How Does Your City Get To Work?

What's Your City's Commute Time To Work?
From the subway to driving, Trulia explored how renters in America’s largest cities commute to work.

Commuting to work is rarely anyone’s favorite activity, but it’s a daily experience for most of us — so it’s only natural that commute time (and mode of transportation) is a big factor when looking for a new apartment for rent in San Francisco, CA, or Philadelphia, PA. According to internal research by Trulia’s parent company, 69% of renters put being close to their job, school, or transit at the top of their apartment-hunting wish lists.

But exactly how do renters get to work from these conveniently located apartments? If you’re looking for a car-free commute, what cities should you consider? Or if you love blasting tunes on your daily drive, where will you most likely find other car-karaoke lovers? We’ve examined the stats to find out.

Shorter commutes could mean more drivers

Surprise! Most Americans still commute by car, especially in cities like Warren, MI, and Memphis, TN, which top the list, where there are fewer public transportation options. The U.S. Census Bureau and American Community Survey data reveal that average commute times are shorter than the national average of 25.4 minutes in both cities.  Our guess? Shorter commutes mean more people are willing to sit through them.

Meanwhile, in New York, NY, which has the fewest renters who commute to work by car, the number still hovers close to a full third of car-commuting renters at 31.2% — even though workers in the city have the longest commutes in the country (an average of six hours and 18 minutes per week)! New York comes in at a full 16.5 percentage points behind San Francisco, CA, which ranked second to last, where 47.7% of renters commute by car. San Francisco residents also have the second-longest average weekly commutes in America, at four hours and 57 minutes per week.

East Coast vs. West Coast

The Bay Area has two cities in the top 10 metros for renters who commute by subway: Oakland, CA, comes in at number four (8.8%), and San Francisco lands at number seven (7.2%). But the subway is even more popular for renter commuters in the Boston, MA, area: Boston comes in at number two, with 15.7% of renters riding the T subway to work, and Cambridge, MA, sits firmly at number six, with 8.1% of renters. The number one spot goes to — you guessed it — New York, NY.

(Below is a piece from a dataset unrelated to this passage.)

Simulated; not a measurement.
{"formula": "SrTeSe2", "space_group": "Cmc2_1", "property": "electric field gradients and quadrupole couplings", "method": {"name": "r²SCAN+rVV10", "program": "dft", "known_error": "In our tests on 74 crystals, 83 quadrupole couplings of various elements lay typically 10% from the measured ones, and within 25% four times in five, though small ones can be far off."}, "notes": ["The gradients are for atoms at rest. Vzz is the tensor's principal value of largest size. A coupling is the size of eQVzz/h, for the isotope's tabulated quadrupole moment Q (Stone, IAEA, INDC(NDS)-0833, 2021).", "Spin–orbit coupling is left out, which can move the gradients at and beside Te. In our tests it moved some heavy elements' by next to nothing, and Bi's in Bi₂Se₃ by over half.", "The remaining notes are on the crystal's structure and ground state.", "Without spin–orbit coupling, a narrow gap in r²SCAN+rVV10 of a compound of Sb, Te, Hg or Tl can be too wide as well as too narrow."], "values": {"sites": {"Sr": {"Vzz_1e21_V_per_m2": 3.15, "asymmetry": 0.34, "Vzz_axis": "at 71° to its shortest bond (to Se)", "isotope": "87Sr", "quadrupole_coupling_size_MHz": 23.2, "highest_NQR_line_MHz": 3.83}, "Te": {"Vzz_1e21_V_per_m2": -94.7, "asymmetry": 0.24}, "Se": {"Vzz_1e21_V_per_m2": 45.8, "asymmetry": 0.08}}}, "structure": {"cell": {"a": 8.001, "b": 8.857, "c": 7.06}, "sites": [["Sr", "4a", 0, 0.152, 0], ["Te", "4a", 0, 0.246, 0.48], ["Se", "8b", 0.2403, 0.1056, 0.6514]], "relaxed_in": "r²SCAN+rVV10", "starting_structure": "a calculated one from the Alexandria database"}, "ground_state": {"method": "r²SCAN+rVV10", "program": "dft", "energy_above_hull_meV_per_atom": 63, "magnetic_order": "none"}, "run_times": {"this_property": ["r²SCAN+rVV10 single point with electric field gradients (8 atoms, 150 k-points): 20 s on 4 vCPUs (AMD EPYC)."]}}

Subway riders, take note: To help renters seek out a new pad near a rapid-transit station, Trulia has introduced Rent Near Transit, a new search filter that helps renters easily find listings within a 15-minute walk to major rapid-transit systems in six cities. Trulia also built a custom, interactive transit map that shows median rental prices near each station for San Francisco’s BART, the Boston T, the Chicago L, the New York Subway, the Philadelphia SEPTA, and the Washington, DC, Metro.

Round and round

The West Coast has a strong showing on the list of cities where renters favor commuting by bus, with San Francisco and Seattle, WA, taking the top two spots. After driving, San Francisco renters overwhelmingly favor taking the bus to work — perhaps because the city has a fleet of environmentally friendly buses at the ready. But walking is number three on the list of San Francisco renters’ top ways to get to work, with 10.3% of renters commuting on foot every day. Meanwhile, Warren, MI — which topped the list for car commuters — is second only to Fort Worth, TX (0.6%), for the lowest percentage of renters who take the bus to work (1.4%).